Well, for one thing, you end up showing interesting things about the history of the relevant part of the world, often things it would be hard or impossible to show any other way - that Madagascar was settled by people from Borneo, for example, or that Ijo slaves from Nigeria ended up on the Berbice River in Guyana, or that Persians and Swedes (along with a lot of other people!) ultimately both got their language from a common source. But that depends on your being interested in a particular region; why would a person working on the historical linguistics of (say) the Sahara care about the historical linguistics of New Guinea, or Alaska, or even Europe?

It's because people are pretty similar everywhere - we all have roughly the same mouths and the same brains, and as a result we all tend to make roughly the same kinds of changes. Looking at changes in the languages of Europe, and at which direction they went, turns out to give you a pretty good idea of what kind of changes to expect in New Guinea - and vice versa; wherever you go, k is much more likely to change to g than to n, and a word meaning "want" is much more likely to become a future tense marker than a word meaning "jump".

That means that all these individual small-scale studies are so many pieces fitting together to form a map of how language works. Describing a language (no mean challenge in itself) shows you one set of possibilities; typology tells you the possible states of a language; but historical linguistics relates them to one another, showing you which states are closely linked and which are not. You can't predict what will happen to a language, but you can see in advance what kind of changes are likely and what kind are unlikely.

For sounds, this map of changes - this network linking different states of a language to one another - will seem familiar; it corresponds closely to articulatory and/or auditory similarity. You can mostly account for it by knowing how different sounds are made (with the lips, the tongue, etc...) and which sounds are hardest to distinguish. The key test for a theory of syntax (as far as I'm concerned) is whether it can account similarly for the attested map of syntactic change.

7 comments:

John Cowan said...

My favorite example (thanks to Tom Shippey for it) is that English hammer and Russian kamen' 'stone' are cognate, thus giving us evidence of a Stone Age that must have existed at some time before the breakup of IE, quite independent of the archaeological evidence!

Dave said...

Interesting posting, Lameen. I'm taking a class on Linguistic Typology this semester and looking a lot at linguistic universals a la Greenburg.

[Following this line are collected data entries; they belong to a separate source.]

{"compound": "tetragonal Rh6CuNiAl4", "space_group": "I4/mmm, #139", "system": "-1.5% equibiaxial strain in (100)", "method": "r2SCAN meta-GGA", "net moment [μB per atom]": 0.16}
{"compound": "rhombohedral Na3Ag3As2", "space_group": "R-3m, #166", "method": "r2SCAN meta-GGA", "mean electron mass [electron masses]": 0.18}
{"compound": "triclinic AuSbS2", "space_group": "P-1, #2", "method": "DFT (PBEsol)", "energy of formation [eV per atom]": -0.12}
{"compound": "cubic LiHfIrGe", "space_group": "F-43m, #216", "method": "MS2", "volume [Å³ per atom]": 14.8}
{"compound": "Heusler TiCu2Al", "system": "+0.8% equibiaxial strain in (001)", "method": "HISS", "remark": "without LO-TO splitting", "top optical phonon [cm⁻¹]": 307}
{"compound": "LiInTe2", "space_group": "P-3m1", "method": "GAM", "lowest optical phonon at the zone centre (negative if imaginary) [cm⁻¹]": 56.56}
{"compound": "monoclinic MgAgAlTe3", "space_group": "Cm, #8", "method": "DFT (PBEsol)", "remark": "without LO-TO splitting", "top optical phonon [cm⁻¹]": 326}
{"compound": "tetragonal Ti2Ag", "space_group": "I4/mmm, #139", "method": "DFT-LDA", "volume [Å³ per atom]": 16.0}
{"compound": "rhombohedral Zr2VFe3", "space_group": "R-3m, #166", "method": "MS-PBEl", "remark": "doubtful", "energy of formation [eV per atom]": -0.23}
{"compound": "NbRu2Al", "space_group": "Fm-3m", "system": "+1.5% biaxial strain in the (001) plane", "method": "rev-vdW-DF2", "density of states within about 0.2 eV of the Fermi level [states/eV per atom]": 0.070, "energy relative to the unstrained cell [meV/atom]": 9.097, "mean in-plane stress, positive in tension [GPa]": 6.520}
{"compound": "orthorhombic Cd2ZrO4", "space_group": "Pbam, #55", "method": "SevenNet-l3i5 (machine-learned potential)", "lowest optical phonon at the zone centre (negative if imaginary) [cm⁻¹]": 53.36}
{"compound": "monoclinic ordered Mg0.25Zn0.75S", "space_group": "C2/m, #12", "method": "r2SCAN+rVV10+SOC", "energy of formation [eV per atom]": -0.99}
{"compound": "trigonal PtSeTe", "space_group": "P-3m1, #164", "system": "uniaxial [1-100] strain of -0.75%", "method": "HSE06+D3(BJ)", "theoretical band gap [eV]": 0.00}
{"compound": "cubic SrCu5", "space_group": "F-43m, #216", "system": "same cell size and shape as SrAu5", "method": "DFT (PBEsol)", "lowest optical phonon at the zone centre (negative if imaginary) [cm⁻¹]": -62.42}
{"compound": "Mg2In2O5", "space_group": "R3m", "method": "DFT (PBEsol)", "static permittivity": 14.3}
{"compound": "monoclinic ordered Hg0.4Cd0.6", "space_group": "C2/m, #12", "method": "DFT (PBEsol)", "density [g/cm³]": 11.21, "mean distance to the nearest neighbour [Å]": 2.859, "lattice constant a [Å]": 9.318, "lattice constant b [Å]": 4.073, "lattice constant c [Å]": 6.910, "β of the conventional cell [°]": 123.4}
{"compound": "tetragonal LaRuIrGa2", "space_group": "I-4m2, #119", "method": "r2SCAN meta-GGA", "resistivity at 300 K [μΩ cm]": 51.1}
{"compound": "Y2Fe2CSi2", "space_group": "C2/m", "method": "HSE06 hybrid DFT", "theoretical band gap [eV]": 0.00, "experiment": "band gap = 0 eV (a metal, no gap)"}
{"compound": "rhombohedral Mo2AuC", "space_group": "R3m, #160", "method": "DFT (PBEsol)", "density of states within about 0.2 eV of the Fermi level [states/eV per atom]": 0.776, "mean Fermi velocity [10⁵ m/s]": 3.270, "shear modulus (Hill average) [GPa]": 80.28, "Young's modulus (Hill average) [GPa]": 216.0, "elastic constant C11 [GPa]": 336.4, "elastic constant C12 [GPa]": 144.6}
{"compound": "orthorhombic Cd3MgSeTe3", "space_group": "Pmm2, #25", "method": "DFT (PBEsol)", "mean electron mass [electron masses]": 0.09}
{"compound": "tetragonal Ag2CuAsTe4", "space_group": "I-4, #82", "system": "+1% equibiaxial strain in (110)", "method": "DFT (PBEsol)", "lowest optical phonon at the zone centre (negative if imaginary) [cm⁻¹]": 29.72}
{"compound": "8H-zinc sulphide", "system": "-0.8% equibiaxial strain in (11-20)", "method": "MACE-MPA-0 (machine-learned potential)", "energy relative to the unstrained cell [meV/atom]": 0.987, "mean in-plane stress, positive in tension [GPa]": -0.981}
{"compound": "rhombohedral ordered Ga0.6Al0.4As", "space_group": "R3m, #160", "method": "DFT (PBEsol)", "lowest optical phonon at the zone centre (negative if imaginary) [cm⁻¹]": 42.77, "mean lattice thermal conductivity at 300 K [W/(m K)]": 29.43, "lattice thermal conductivity across the c axis at 300 K [W/(m K)]": 33.08, "mean lattice thermal conductivity at 300 K with a single isotope of each element [W/(m K)]": 29.83}
{"compound": "rhombohedral In3GaAlN5", "space_group": "R3m, #160", "system": "-3% equibiaxial strain in (10-10)", "method": "PET-OMat-S (machine-learned potential)", "lowest optical phonon at the zone centre (negative if imaginary) [cm⁻¹]": 53.58}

Actually his ideas comparing Native American languages with some of those of Central Asia and lumping them together in mega-families seem quite compelling given his evidence, although I'm still not convinced Basque should be included in this mix!

Anonymous said...

I think we want to know in what language Adam and Eva chatted. :)

Speaking of predictions, I would like to read something about your "possible case scenario" for Berber in North Africa, if you have one.

Do you think Berber will be unified, standardized, and popularized? or are the dialects going to prevail?

Do you think Latin script will rule in Berber, or is the Moroccan Tifinagh script going to steal the show?

Moubarik Belkasim
tussna@gmail.com

bulbul said...

IMHO, the only correct response to the question "Why study X?" is "Because it's there and it's fun" :)

Lameen Souag الأمين سواق said...

Bulbul: You know, on further consideration I think that's definitely the right answer. But it's also nice to persuade people who don't get it.

Moubarik: Hmm, predictions are always dangerous but I'll see if I can come up with anything...

Dave: You're covering Greenberg's megafamily stuff in a typology class? Or is this independent reading?

Mattitiahu said...

My most common 'joke' explanation I like to give for why I do historical linguistics is "to reconstruct the proto-form of the monosyllabic mantra 'Om'".

It's not a very good joke.

John Cowan said...

Matthew: Oh, better than you think. The Skt version of The Syllable is "AUM", so "OM" must reflect the au > o: shift that took place between Skt and Pali. I mean, if even the Divine Sound That Runs The Universe is subject to sound-changes, historical linguistics becomes the essential branch of theology!